Work instruction: According to the text about the brass celestial clock, what material is the clock's case made of?

Finally! After two and a half years in the making, my celestial clock is finished. I guess you could call it my Christmas gift to myself:
In following posts, I’ll explain a little bit more about how I designed an built it.
Here are some still photos of the Clock, in Progress.
Back in 2005, I created a sort-of industrial art-project in the form of a decorative brass clock. The project introduced me to some rapid-prototyping technologies such as photo-chemical etching and other cool stuff. The question was, what to do next? With the kernel of a good idea but no idea I how to complete it, I embarked on a 2-year project to build a large ( had to be large ), functional, brass celestial clock. Well, its been more than 2 years, but I’ve finally completed it.
The clock is 2-feet by 2-feet in a solid oak case. It display all the major constellations in the Northern Hemisphere visible from 37°.75′, 122°.68′ ( San Francisco ) for any time of day for any day of the year. This is done using two counter-rotating disks. The rear disk displays the constellations ( and date ) and the front disk partially masks the rear disk and marks the time. The time is tracked in a 24-hour format accurate to 5-minutes.
Although it looks as though it might be mechanical, its actually a network enabled robot in the shape of a clock.
The clock gets the time/date from the NIST (National Institute for Standards and Technology) over a WiFi connection. A small microcontroller provides the brains and is connected to stepper-motors, to move the brass disks, and optical sensors, to determine the position of the disks.
The rest is software, much as it should be.
When I started the project, I had some foggy notion of what I wanted to create (A celestial clock made of brass) but I didn’t have a good idea of what sort of design, style and imagery I wanted to include. So I did some fairly extensive research online into ancient celestial maps, cartography, horology (clock making) and the like.
One of the best references turned out to be the The Australian National University’s ArtServ project You can find some really beautiful hi-res photographs of horological masterpieces here. These clocks are the touchstone.
Another source of inspiration was the Uranographicarum Star Atlas. I spent quite a long time trying to work these ancient engravings into the design of the clock, but to no avail. Instead, I went with a less decorative Planisphere design.

Data extracts:

Relaxed structures from a DFT study of Rh on In's site in In2O3 (Ia-3)

They can include metastable forms and reference structures, such as a clean host or a free molecule. Learned potentials proposed many of the starting structures, and made any amorphous part.

A periodic cell (In31O48Rh, charge +1, atomic moments summing to 1 μB), relaxed in r2SCAN:
80
Lattice="0 0 -10.1568 0 10.1568 0 10.1568 0 0" pbc="T T T"
In 0.024 0.02 -10.153
In 2.502 2.897 -10.152
In 7.624 7.283 -10.155
In 2.557 7.973 -10.15
O 6.492 3.738 -9.183
O 1.422 6.446 -9.183
O 8.789 8.821 -9.187
O 3.513 1.266 -9.09
O 9.195 1.42 -8.816
O 0.954 3.677 -8.819
O 6.015 6.527 -8.832
O 6.411 0.98 -8.738
O 3.73 4.075 -8.733
O 8.799 6.056 -8.73
O 4.085 8.871 -8.731
O 1.462 9.225 -8.667
In 5.075 2.53 -7.956
In 0.008 7.611 -7.95
In 7.966 0 -7.62
In 2.191 5.078 -7.62
In 7.262 5.077 -7.62
Rh 2.908 10.155 -7.62
In 0.008 2.543 -7.289
In 5.074 7.626 -7.285
O 1.462 0.931 -6.573
O 4.085 1.285 -6.51
O 8.799 4.099 -6.509
O 3.73 6.08 -6.506
O 6.41 9.175 -6.503
O 6.014 3.629 -6.407
O 0.954 6.478 -6.421
O 9.194 8.734 -6.424
O 3.512 8.889 -6.15
O 8.79 1.334 -6.053
O 1.423 3.71 -6.057
O 6.492 6.417 -6.057
In 2.557 2.182 -5.091
In 7.625 2.872 -5.084
In 5.079 5.09 -5.071
In 10.145 5.061 -5.078
In 2.501 7.259 -5.087
In 7.625 7.95 -5.078
In 0.025 10.135 -5.087
In 5.084 10.138 -5.08
O 6.505 1.334 -4.124
O 3.656 3.733 -4.123
O 8.731 6.414 -4.11
O 1.437 8.806 -4.098
O 0.981 1.413 -3.767
O 3.75 0.961 -3.677
O 9.182 3.645 -3.742
O 6.419 4.109 -3.659
O 1.328 6.038 -3.655
O 4.09 6.522 -3.747
O 6.038 8.723 -3.745
O 8.82 9.182 -3.657
In 5.084 2.544 -2.89
In -0.001 7.615 -2.87
In 7.282 -0.001 -2.542
In 2.87 5.078 -2.541
In 7.958 5.077 -2.541
In 2.207 10.156 -2.542
In 10.155 2.54 -2.213
In 5.083 7.612 -2.193
O 8.82 0.972 -1.426
O 1.328 4.117 -1.428
O 6.419 6.047 -1.424
O 3.749 9.194 -1.407
O 6.039 1.431 -1.339
O 4.09 3.634 -1.336
O 9.182 6.511 -1.341
O 0.98 8.742 -1.316
O 1.438 1.349 -0.985
O 8.732 3.741 -0.973
O 3.657 6.422 -0.96
O 6.505 8.821 -0.958
In 5.083 0.017 -0.004
In 7.626 2.207 -0.005
In 5.079 5.066 -0.011
In 10.144 5.094 -0.005

A periodic cell (In31O48Rh, charge +3, atomic moments summing to 0.9 μB), relaxed in r2SCAN:
80
Lattice="0 0 -10.1568 0 10.1568 0 10.1568 0 0" pbc="T T T"
O 6.494 3.731 -9.171
O 1.418 6.475 -9.164
O 8.805 8.814 -9.179
O 3.388 1.177 -8.987
O 6.022 6.511 -8.851
O 9.183 1.415 -8.822
O 0.954 3.693 -8.821
O 6.377 0.975 -8.729
O 3.729 4.011 -8.72
O 8.796 6.047 -8.731
O 4.081 8.867 -8.723
O 1.485 9.253 -8.643
In 5.119 2.547 -7.916
In 10.122 7.577 -7.925
Rh 2.861 0 -7.619
In 2.197 5.077 -7.617
In 7.266 5.078 -7.618
In 7.966 10.155 -7.618
In 10.122 2.578 -7.308
In 5.117 7.609 -7.32
O 1.484 0.9 -6.592
O 4.078 1.289 -6.515
O 8.796 4.107 -6.506
O 3.73 6.143 -6.515
O 6.376 9.182 -6.507
O 6.021 3.645 -6.384
O 0.955 6.461 -6.415
O 9.184 8.74 -6.414
O 3.389 8.976 -6.252
O 8.805 1.34 -6.057
O 1.419 3.679 -6.07
O 6.494 6.425 -6.064
In 5.137 0.033 -5.071
In 2.565 2.203 -5.065
In 7.637 2.887 -5.07
In 5.093 5.109 -5.056
In 10.139 5.054 -5.071
In 2.479 7.226 -5.069
In 7.62 7.939 -5.064
In 10.145 10.135 -5.051
O 6.533 1.349 -4.11
O 3.665 3.748 -4.118
O 8.736 6.413 -4.107
O 1.466 8.812 -4.118
O 0.995 1.4 -3.761
O 4.083 6.539 -3.755
O 6.031 8.737 -3.754
O 3.767 0.96 -3.695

Answer to this problem: Solid oak.